We DO NOT WANT stateless oriented stacks to own the lifecycle for stateful stacks. They inherently need to be treated differently. Or, at least the impact of mistakes is different.
The trick comes when you need to tie them together. To do this, we've added CloudFormation hooks and other deployment time logic that publish ARN and other connectivity info to our configuration store. The stateless services look up config values either during deployment or at runtime and are able to find the details they need to reference the state resources they need access to.
We've poked at toolsets like Amplify that lump everything together and have already been bitten numerous times. We've found that the difference between stateful and stateless resources should not be papered over, but instead emphasized and supported explicitly by tooling.
... all of this being one team's experience over the years, of course.
Very curious to see how this paradigm evolves here!
[edit]… Riffing on this just a little bit further… as I’m thinking about it here, it comes down to abstraction level. In a deployment or resource management domain, a generic “this is a cloud resource” isn’t very useful. What’s way _more_ useful is something like “this is a stateful resource” or “this is a stateless resource”, because that level describes resource behavior more clearly, AND how to interface with or manage those resources.
There are echos of code development principles here intentionally - robust cloud infrastructure management is mirrors software dev practices as much as infrastructure management ones!
In this case the delete will appear to succeed, but the recreation, if done with the same name, may fail.
Of course we have to try this because it's a badass (tho obvious in hindsight) idea, but in practice it might have some downsides.
This AWS project will need to support a feature like that.
Assume anyone can destroy your infrastructure at any time (by mistake or otherwise). This could be done with cloudformation, terraform, API calls, and essentially any automation(with different levels of safeguards).
Be prepared for that. Be careful with your data. Not so careful with individual servers - they should be cattle, not pets.
EDIT: If this is a production system, one could take away any 'delete' permissions until they are needed again.
One layer of defense in all of these cases is keeping the IAM credentials that the configuration management tool uses from having any deletion permissions.
Also, set the DeletionPolicy in CF to false.
Sadly startup interest changed and then went under (but the freedom I was given to explore there was the best experience I have ever had)
Pass, I'll check back in a year.
On the other hand my brain segfaults on the recursive loop of how the layer-inversion gets modeled as IaC with a CI/CD pipeline. I guess if you were very strict about having your provider-infra layer (cloudformation/terraform) do only the bare minimum to get your kube environment up, and then within that kube environment you used something like ACK to provision any cloud-provider resources that your kube-managed apps/pipelines needed.

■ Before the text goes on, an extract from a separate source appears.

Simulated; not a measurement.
{"formula": "ZrCoRuSi2", "space_group": "I-4m2", "property": "plasma frequency and Fermi velocity", "method": {"name": "r²SCAN", "program": "The DFT code and BoltzTraP2 26.3.1", "known_error": "In our tests on 28 metals, its plasma frequencies missed the measured ones by 13% in the median and were mostly too high, most of all in the magnets Fe and FeSn, at 1.7 and 2.6 times the measured."}, "notes": ["BoltzTraP2 interpolated the bands from 264 irreducible k-points. The sums over the Fermi surface are at 300 K, without spin–orbit coupling. The plasma frequency is Drude's, unscreened. All electrons are taken to have one mean free path λ, which isn't calculated. Correlations that make electrons heavier are left out.", "The remaining notes are on the crystal's structure and ground state.", "r²SCAN puts the magnetic metals Cr, Fe and Co too low in energy beside many of their compounds, so one that has been made can seem unstable, most of all where that element is among its competing phases."], "values": {"plasma_frequency_eV": 4.44, "rms_fermi_velocity_1e5_m_per_s": 5.22, "resistivity_times_mean_free_path_1e-16_ohm_m2": 13.9, "lowest_plasma_frequency_eV": 3.81, "highest_plasma_frequency_eV": 5.48, "resistivity_times_mean_free_path_along_best_axis_1e-16_ohm_m2": 9.98, "resistivity_times_mean_free_path_along_worst_axis_1e-16_ohm_m2": 17.2}, "structure": {"cell": {"a": 3.885, "c": 9.571}, "sites": [["Zr", "2a", 0, 0, 0], ["Co", "2c", 0, 0.5, 0.25], ["Ru", "2d", 0, 0.5, 0.75], ["Si", "4e", 0, 0, 0.3768]], "relaxed_in": "r²SCAN", "starting_structure": "a calculated one from the Alexandria database"}, "ground_state": {"method": "r²SCAN", "program": "dft", "energy_above_hull_meV_per_atom": 32, "magnetic_order": "none"}, "notes_on_the_results": {"notes": ["The plasma frequency is 3.81 eV in the ab plane and 5.48 along c, with a root mean square of 4.44. On their own k-mesh, these sums have 0.40 states per eV and atom at the Fermi level.", "The resistivity times λ is 17.2 × 10⁻¹⁶ Ω m² in the ab plane and 9.98 along c, with a harmonic mean of 13.9."]}, "run_times": {"this_property": ["r²SCAN single point with band energies, 3 runs (5 atoms, 576 k-points): from 12 s (bands at 100 k-points) to 22 s (bands at 320 k-points) on 4 vCPUs (AMD EPYC), summing to 47 s.", "BoltzTraP2, band interpolation and Boltzmann transport, 2 runs (5 atoms): 7 s (5 bands, 264 irreducible k-points) and 9 s (6 bands, 100 irreducible k-points) on 4 vCPUs (AMD EPYC).", "Together these used 4.2 vCPU-minutes."]}}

Yet another case where I'm like "I don't know if kube should be the answer to everything, but I sure as shit won't miss <x>".

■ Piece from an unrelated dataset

"area_angstrom2": 43.9, "formula": "C160H16Pd18Sc18", "electron_barrier_eV": 4.02, "hole_barrier_eV": 1.28, "interface_energy_J_per_m2": 0.16, "k_mesh": [6, 4, 1], "largest_force_eV_per_angstrom": 0.226, "relaxation_settled": true, "thickest_mixed_layer_angstrom": 0.0, "contact_atoms": 36, "contact_atoms_over_3.6_angstrom_from_the_semiconductors": 36, "structure_from_the_learned_potential": {"lattice_angstrom": [[0.0, 4.361, 0.0], [-10.071, 0.0, 0.0], [-2.958, -1.894, 38.45]], "species": ["Sc", "Sc", "Sc", "Pd", "Pd", "Pd", "Pd", "Pd", "Pd", "Sc", "Sc", "Sc", "H", "H", "H", "H", "H", "H", "H", "H", "C", "C", "C", "C", "C", "C", "C", "C", "C", "C", "C", "C", "C", "C", "C", "C", "C", "C", "C", "C", "C", "C", "C", "C", "C", "C", "C", "C", "C", "C", "C", "C", "C", "C", "C", "C", "C", "C", "C", "C", "C", "C", "C", "C", "C", "C", "C", "C", "C", "C", "C", "C", "C", "C", "C", "C", "C", "C", "C", "C", "C", "C", "C", "C", "C", "C", "C", "C", "C", "C", "C", "C", "C", "C", "C", "C", "C", "C", "C", "C", "C", "C", "C", "C", "C", "C", "C", "C", "C", "C", "C", "C", "C", "C", "C", "C", "C", "C", "C", "C", "C", "C", "C", "C", "C", "C", "C", "C", "C", "C", "C", "C", "C", "C", "C", "C", "C", "C", "C", "C", "C", "C", "C", "C", "C", "C", "C", "C", "C", "C", "C", "C", "C", "C", "C", "C", "C", "C", "C", "C", "C", "C", "C", "C", "C", "C", "C", "C", "C", "C", "C", "C", "C", "C", "C", "C", "C", "C", "C", "C", "H", "H", "H", "H", "H", "H", "H", "H", "Sc", "Sc", "Sc", "Pd", "Pd", "Pd", "Pd", "Pd", "Pd", "Sc", "Sc", "Sc", "Sc", "Sc", "Sc", "Pd", "Pd", "Pd", "Sc", "Sc", "Sc", "Pd", "Pd", "Pd"], "cartesian_positions_angstrom": [[-2.93, 2.433, -16.692], [-9.649, 2.433, -16.692], [-6.29, 2.434, -16.694], [-7.971, 0.255, -16.639], [-4.615, 0.255, -16.639], [-1.257, 0.254, -16.624], [-7.968, 2.437, -14.554], [-4.61, 2.437, -14.554], [-1.253, 2.433, -14.536], [-2.933, 0.252, -14.219], [-9.643, 0.252, -14.219], [-6.289, 0.254, -14.206], [-7.567, 4.359, -11.611], [-3.766, 2.183, -11.611], [-1.249, 2.194, -11.612], [-2.493, 4.345, -11.606], [-6.294, 2.188, -11.612], [-5.019, 4.344, -11.607], [-8.816, 2.189, -11.613], [-0.017, 4.352, -11.608], [-3.769, 2.185, -10.504], [-6.292, 2.182, -10.505], [-1.253, 2.186, -10.506], [-8.808, 2.184, -10.507], [-7.551, 0.003, -10.499], [-5.029,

And now there is a control loop. So if Ben in support accidentally deletes my queue, it'll get recreated.
Breaking away from the proprietary platform underlay is going to be great. Managing things more consistently is going to be really great.

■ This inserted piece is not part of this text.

-5.412 -3.338 49.948", "W -9.902 -6.788 52.216", "Si -7.337 -2.183 52.217", "Si -6.697 -10.242 45.411", "W -4.129 -1.014 45.426", "Si -8.618 -9.087 47.683", "Si -5.417 -7.956 45.415", "W -9.903 -11.408 47.685", "Si -2.842 -7.928 49.948", "Si -7.339 -6.800 47.684", "W -4.127 -10.253 49.948", "Si -4.767 -6.774 52.216", "Si -9.262 -5.647 49.948", "W -6.052 -9.098 52.216", "Si -3.488 -4.493 52.217", "Si -2.845 -3.311 45.418", "W -4.131 -5.633 45.433", "Si -4.768 -2.155 47.685", "Si -1.564 -1.023 45.417", "W -6.053 -4.477 47.687", "Si -6.692 -0.999 49.948", "Si -7.339 -11.420 47.685", "W -7.977 -3.323 49.948", "Si -4.767 -11.393 52.216", "Si -9.262 -10.267 49.948", "W -2.203 -2.168 52.216", "Si -3.488 -9.112 52.217", "Si -6.694 -1.000 45.411", "W -7.981 -3.321 45.428", "Si -4.769 -11.395 47.685", "Si -9.264 -10.264 45.411", "W -2.204 -2.167 47.687", "Si -6.692 -10.238 49.948", "Si -3.489 -9.110 47.686", "W -4.127 -1.014 49.948", "Si -8.617 -9.083 52.216", "Si -5.412 -7.957 49.948", "W -9.902 -11.408 52.216", "Si -7.337 -6.802 52.217", "Si -6.695 -5.622 45.413", "W -7.981 -7.943 45.430", "Si -8.618 -4.466 47.685", "Si -5.414 -3.333 45.413", "W -9.903 -6.788 47.688", "Si -2.842 -3.309 49.948", "Si -7.338 -2.179 47.685", "W -4.127 -5.633 49.948", "Si -4.767 -2.154 52.216", "Si -1.563 -1.028 49.948", "W -6.052 -4.478 52.216", "Si -7.337 -11.422 52.217"], "doped": ["Si -3.859 -9.932 7.834", "Si -5.785 -1.885 9.119", "Si -9.649 -11.511 10.479", "Si -3.878 -3.842 11.840", "Si -3.889 -1.915 13.200", "Si -1.968 -5.755 14.563", "Si -1.980 -3.827 15.924", "Si -7.758 -7.672 17.286", "Si -3.859 -6.082 7.833", "Si -9.634 -9.584 9.120", "Si -9.649 -7.661 10.479", "Si -3.878 0.008 11.840", "Si -7.739 -9.614 13.200", "Si -1.968 -1.906 14.562", "Si -1.980 0.022 15.922", "Si -7.758 -3.821 17.286", "Si -7.709 -9.932 7.834", "Si -1.935 -1.885 9.119", "Si -5.799 -11.511 10.479", "Si -7.728 -3.842 11.839", "Si -7.739 -1.915 13.200", "Si -5.818 -5.755 14.563", "Si -5.830 -3.828 15.924", "Si -3.909 -7.672 17.286", "Si -7.709 -6.082 7.833", "Si -5.784 -9.584 9.120", "Si -5.799 -7.661 10.479", "Si -0.028 0.008 11.840", "Si -3.889 -9.614 13.200", "Si -5.818 -1.906 14.562", "Si -5.830 0.022 15.922", "Si -3.909 -3.821 17.286", "Si -7.709 -2.233 7.834", "Si -5.784 -5.735 9.119", "Si -5.799 -3.812 10.479", "Si -3.878 -7.691 11.840", "Si -3.889 -5.764 13.201", "Si -9.668 -9.604 14.562", "Si -9.679 -7.678 15.924", "Si -3.909 0.028 17.284", "Si -3.860 -2.232 7.834", "Si -1.935 -5.735 9.119", "Si -1.950 -3.812 10.479", "Si -7.728 -7.691 11.840", "Si -7.739 -5.764 13.201", "Si -5.818 -9.604 14.562", "Si -5.830 -7.678 15.924", "Si -0.059 0.028 17.284", "H -3.859 -11.405 7.631", "H -3.859 -9.365 6.461", "H -3.859 -5.514 6.461",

Kubernetes introduced edge-triggered level-driven with resync reconciliation based "controllers". User defines a state and the controller does it's best to keep the infra in this desired state all the times. (Although Terraform has also moved to this same design in recent times)
This establishes a consistent experience. Everyone knows you just need to do kubectl get my-resource to check your desired state. All the issues will be logged in status and controller. You can combine multiple controllers to achieve your desired application design. For example, Knative has their own kind called "Service" which has some custom components, some inherited from istio and things like replicasets from default kubernetes controllers.